The university isn't the only one at blame, write the editors of the Roanoke, Virginia, News Leader.

"The seven fraternity brothers who allegedly perpetrated the 2012 rape were almost certainly raised in educated families of economic means," they write. "Their sense of entitlement was likely high. Did any parent or teacher ever spell out to them the immorality and unacceptability of rape?"

The editors of the Roanoke, Virginia, Times call for Virginia Governor Terry McAuliffe to order a state police investigation, rather than relying on a local investigation.

"Cynics could just say the local police have an interest in preserving the reputation of the city's biggest economic driver," they write. "But people would be more inclined to believe state police. Err on the side of trust."

Ms Sullivan's initial reaction to the Rolling Stone article was not nearly strong enough, write the editors of the Charlottesville, VA, Daily Progress.

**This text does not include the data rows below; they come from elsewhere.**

Computed values

- amorphous SiO2 with 1.4 free OH per nm², etch step (*O)2SiF2 + Cl2(g) → (*O)SiClF2 + *OCl (Cl2 breaking the Si-O back bond; once the site has reacted with 1 HF), at the Si that starts bonded to F at 1.58, F at 1.58, O at 1.59 and O at 1.60 Å, whose 1.59 Å bond breaks, 1.45 nm² cell: HSE06-D3(BJ)//r²SCAN+rVV10 (remark: r2SCAN+rVV10 missed its lab check on barriers; a lower path may exist; one patch of a glass that a learned potential made; one site of one small amorphous model; the surface is metastable, as it has a lower form) activation barrier (from the adsorbed state) 3.30 eV, transition-state energy (relative to the separated reactants) 2.89 eV, reverse barrier 1.68 eV, overall barrier (largest rise from any state to a later one) 3.30 eV
- Si(100)-(2×1), with one H on each dimer atom, etch step (*Si)2(*SiH)Si(OCH3) + H2O(g) → (*Si)2Si(OCH3)(OH) + *SiH2 (H2O breaking the Si-Si dimer bond), 1.18 nm² cell: HSE06-D3(BJ)//r²SCAN+rVV10 with a ωB97M-V cluster correction (remark: r2SCAN+rVV10 missed its lab check on barriers) activation barrier (from the adsorbed state) 1.40 eV, transition-state energy (relative to the separated reactants) 1.09 eV, reverse barrier 2.21 eV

Computed values

* Zr5Ge2 (C2/c): DFT-r2SCAN unscreened free-carrier plasma energy ħω_p 1.88 eV, smallest principal value of unscreened ħω_p 1.77 eV, lowest plasmon frequency 17.07 eV, solar absorptivity of the opaque material 45 %, luminous transmittance of a 10 nm thick film 25 %, bandwidth of hyperbolic dispersion 0.00 eV
* tetragonal HgLiPS<sub>4</sub> (I-4, tetragonal): r²SCAN shifted to the HSE06 gap ordinary index n<sub>o</sub> at 589 nm (E ⊥ c) 2.38, refractive index along the c axis at 589 nm 2.33
* wesselsite (CuSrSi<sub>4</sub>O<sub>10</sub>): DFT-r2SCAN m<sub>e</sub>* 49.00 m₀
* monoclinic Ga<sub>2</sub>CoTeO<sub>6</sub> (C2/c, monoclinic): r²SCAN+U magnitude of the Ga quadrupole coupling constant 18.5 MHz, Ga NQR frequency ν<sub>NQR</sub> (highest line) 10.3 MHz, V<sub>zz</sub>(Te) -34.5 ×10²¹ V/m², quadrupole asymmetry parameter for tellurium 0.46
* tetragonal Zn<sub>2</sub>AuPd<sub>9</sub> (P4/mmm, tetragonal): DFT-r2SCAN B<sub>0</sub> 173 GPa
* orthorhombic AlInSe<sub>3</sub> (Cmc2<sub>1</sub>, orthorhombic): r²SCAN+rVV10 mean Bader effective charge Q<sub>B</sub> of In 1.26 e, mean Bader effective charge Q<sub>B</sub> of Al 2.21 e, mean Bader effective charge Q<sub>B</sub> of Se -1.16 e
* monoclinic C<sub>10</sub>H<sub>10</sub>Cl<sub>2</sub>N<sub>2</sub>O<sub>2</sub> (P2<sub>1</sub>, monoclinic): r²SCAN+rVV10 shifted to the HSE06 gap refractive index in the long-wavelength limit 1.84, ε<sub>∞</sub> 3.38, real refractive index (589 nm) 1.95, optical anisotropy Δn in the long-wavelength limit 0.360, birefringence at 589 nm 0.504, Abbe no. 7.0
* rhombohedral CoTa (R-3m, rhombohedral): DFT-r2SCAN density of states at the Fermi level with spin-orbit coupling 0.85 per eV per atom, cohesive energy with SOC 6.22 eV atom⁻¹
* Ba9Pb3N2 (P-3m1): DFT-HSE06 calculated electronic band gap 0.00 eV
* cubic Cu<sub>3</sub>U<sub>3</sub>Sb<sub>4</sub> (I-43d, cubic): DFT-r2SCAN E<sub>F</sub>-referenced center of mass of the occupied Sb 5s partial DOS -9.95 eV, per-atom electron population of the occupied Sb(5p) states 3.6, E<sub>F</sub>-referenced center of mass of the occupied Sb 5p partial DOS -3.27 eV
* monoclinic PuBa<sub>2</sub>Cs<sub>2</sub>O<sub>6</sub> (C2/m, monoclinic): r²SCAN+U enthalpy of formation -2.57 eV atom⁻¹
* rhombohedral InCsH (R-3m, rhombohedral): r²SCAN+rVV10 ħω_p 0.55 eV, √⟨v_F²⟩ 4.31 ×10⁵ m/s, ρ<sub>0λ</sub> product 966 ×10⁻¹⁶ Ω m², minimum plasma frequency 0.07 eV, maximum Drude plasma frequency 0.67 eV, figure of merit ρλ along the optimal transport axis 654 ×10⁻¹⁶ Ω m²
* sodium cerium bismuth sulfide (Na4Ce3BiS8) (R-3m): DFT-r2SCAN magnitude of the Ce spin magnetic moment with spin-orbit coupling 0.98 μB, net μ<sub>spin</sub> (SOC) 0.99 μB per formula unit
* hexagonal SrSHBr (P6<sub>3</sub>mc, hexagonal): DFT-HSE06 calculated electronic band gap 4.93 eV
* tetragonal CuZrMg<sub>2</sub> (I4/mmm, tetragonal): DFT-r2SCAN (remark: metallic, and in good metals electrons carry most of the heat) electronic thermal conductivity κ<sub>e</sub> at room temperature estimated using the Wiedemann-Franz law 20 W m⁻¹ K⁻¹, B/G 1.79, longitudinal sound velocity v<sub>L</sub> 5.32 km/s, transverse speed of sound 3.01 km/s, average sound velocity 3.34 km/s, Debye temperature 372 K, κ<sub>L</sub>,min 0.88 W m⁻¹ K⁻¹
* orthorhombic Sn<sub>2</sub>Ni<sub>3</sub>Sr<sub>2</sub> (Pmma, orthorhombic), tin-119 Mössbauer spectra: DFT-r2SCAN average Mössbauer isomer shift (IS) referenced to CaSnO<sub>3</sub> or SnO<sub>2</sub> 1.70 mm/s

crystal & space group & functional & remark & directionally averaged hole effective mass (harmonic mean) [m_0] \\
\hline
ordered Hf$_{0.5}$Zr$_{1.5}$N$_{2}$O & Amm2 & DFT-r2SCAN & doubtful & 0.612 \\
Al2SnSe & I-42d & r2SCAN-L & doubtful & 0.536 \\
NaAgF2 & C2/m & DFT-PBEsol & doubtful & 1.362 \\
LiCuAg$_{2}$Cl$_{4}$ & I$\bar{4}$2m & WC & - & 0.440 \\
The etch step *AlF + *NH + HF(g) + HF(g) → *AlF-F + *NH-H + HF(g) (HF splitting its H-F bond over AlF and NH, with a second HF as the proton's relay) on AlN(101̄0) surface with one terminal Al-F bond per top-layer Al and one terminal N-H bond per top-layer N (0.93 nm² cell) was studied in HSE06-D3(BJ)//r2SCAN+rVV10 (remark: not checked against measurements), where its E_a (from the adsorbed state) equals 2.27 eV, its E(TS) − E(separated reactants) equals 1.35 eV and its reverse barrier from the adsorbed products equals 0.43 eV.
First-principles data

[r²SCAN] trigonal LaPtSbO₆ (space group P312, trigonal), under biaxial strain of +1.6% in the (0001) plane, other dimensions fixed: calculated bandgap = 2.7 eV
[PBEsol] tetragonal Al₄NAs₂Sb (space group I4̄, tetragonal): ΔHf = -0.4 eV per atom
[vdW-DF3-opt1] cubic NbRu₂Al (space group Fm3̄m, cubic): calculated bandgap = 0.0 eV
[r2SCAN+rVV10] monoclinic W₂Re₂TeSSe₆ (space group Pm, monoclinic) (remark: doubtful: the cell and its end members may not have kept one structure): ΔH_mix relative to WReSSe₃ (Pmn21) and WReTeSe₃ (Pmn21) = 3.091 meV per atom
[OFR2] orthorhombic La₂RhGa (space group Amm2, orthorhombic): electronic density of states near the Fermi level (within about 0.2 eV) = 0.879 states/eV per atom, Fermi-surface average of vF = 2.911 10⁵ m/s
[PET-OMat-S (machine-learned potential)] trigonal B₃P₂Sb (space group P3m1, trigonal), +1.5% biaxial strain parallel to (0001): strain energy per atom = 6.081 meV per atom, average in-plane stress (tensile positive) = 4.566 GPa
[rev-vdW-DF2] tetragonal Sc₂TaNbGe₂ (space group P4̄m2, tetragonal): electronic density of states near the Fermi level (within about 0.2 eV) = 0.962 states/eV per atom
[r²SCAN] CaY3Pt4Cd2 (space group C2): lattice parameter along the a axis = 7.417 angstrom, cell length b = 8.227 angstrom, c-axis length = 7.414 angstrom, crystallographic density Dx = 9.976 g cm⁻³, average nearest-neighbour interatomic distance = 2.792 angstrom, conventional unit-cell parameter β = 105.1 degrees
Simulation summary

[r2SCAN] MnS2 (Pnnm), (010) surface, ending in S over Mn: surface energy = 0.34 J/m²
[DD-RSH-CAM] β-Y₂Si₂O₇ (C2/m), P replacing Si: transition level above valence band (+1/-1) = 7.11 eV, transition level below conduction band (+1/-1) = 1.52 eV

Calculated properties

DFT (LDA) run on Pb2TiSnO6 in P4mm, no. 99, uniaxial [110] strain of -1% (remark: doubtful: it relaxed to a cell whose proportions differ from the given one's by over 8%) finished: energy relative to the unstrained cell = 0.299 meV/atom, uniaxial stress, positive in tension = -0.535 GPa
SevenNet-l3i5 (machine-learned potential) run on ordered MnSe0.5Te0.5 in P-6m2, no. 187, -3.6% strain along the [0001] axis, no transverse cell relaxation finished: energy relative to the unstrained cell = 4.040 meV/atom, uniaxial stress, positive in tension = -1.712 GPa
r²SCAN+rVV10 run on graphite (C) in P63/mmc, no. 194, +1% biaxial strain parallel to (0001) finished: energy relative to the unstrained cell = 6.651 meV/atom, mean in-plane stress, positive in tension = 12.27 GPa
DFT (PBEsol) run on Sb2OS2, sheet, +4.8% uniaxial strain in its plane, at right angles to a shortest lattice vector finished: energy relative to the unstrained cell = 6.534 meV/atom, uniaxial stress, positive in tension = 1.014 N/m
MACE-MPA-0 (machine-learned potential) run on Cu2CdHfO4 in C2/m, +2% biaxial strain in the (001) plane finished: energy relative to the unstrained cell = 7.561 meV/atom, mean in-plane stress, positive in tension = 4.076 GPa
PET-OMat-S (machine-learned potential) run on Au2CuSn3 in P-3m1, no. 164, uniaxial [0001] strain of -0.75% finished: energy relative to the unstrained cell = 0.403 meV/atom, uniaxial stress, positive in tension = -0.746 GPa
MACE-MPA-0 (machine-learned potential) run on NiAs-type BaO, +0.5% biaxial strain parallel to (0001) finished: energy relative to the unstrained cell = 0.510 meV/atom, mean in-plane stress, positive in tension = 0.754 GPa
DFT (PBEsol) run on BaAlBO3F2 in P-62c, no. 190, uniaxial [0001] strain of +0.75% finished: energy relative to the unstrained cell = -0.101 meV/atom, uniaxial stress, positive in tension = 0.621 GPa
PET-OMAD-S (machine-learned potential) run on CuPt-ordered Ga0.5Al0.5As in R3m, no. 160, uniaxial [0001] strain of +1.2% finished: energy relative to the unstrained cell = 1.216 meV/atom, uniaxial stress, positive in tension = 1.407 GPa
PET-MAD-S 1.6 (machine-learned potential) run on Be5Sc in P6/mmm, -1.5% biaxial strain in the (0001) plane, other dimensions held finished: energy relative to the unstrained cell = 4.032 meV/atom, mean in-plane stress, positive in tension = -4.279 GPa
DFT (LDA) run on ordered Ta0.5Nb0.5N in P-6m2, no. 187, +4.5% strain along the [11-20] axis, no transverse cell relaxation (remark: doubtful) finished: energy relative to the unstrained cell = 38.88 meV/atom
GFN1-xTB (tight binding) run on Ti4C3N in R-3m, no. 166, -0.75% biaxial strain parallel to (0001) finished: energy relative to the unstrained cell = 1.547 meV/atom, mean in-plane stress, positive in tension = -3.679 GPa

"For 48 hours, when the community first needed heartfelt reassurance from the university, that engagement was lacking," they write. "In fact, the word that comes to mind throughout this nightmare is 'disconnect.'"

Virginia student Dani Bernstein, writing in the university's student newspaper, says that while Erdely's article exposes the school's deference to fraternities, it paints all Virginia students too broadly.

"We cannot deny there is some pervasive culture here that allows abuses to occur," she writes. "But we have undeniably excellent student groups aimed at addressing this very issue."

The University of Virginia, founded by President Thomas Jefferson, is often called a "public Ivy" - one of the most prestigious schools in the nation, with a tuition price that's considered a bargain compared to similarly respected private institutions.

Now, however, Virginia's reputation - always on the minds of the college's administrators, according to Rolling Stone's report - may be permanently stained.

"This UVa campus rape story is just sickening & should make people question going there," tweets Yahoo News editor Garance Franke-Ruta.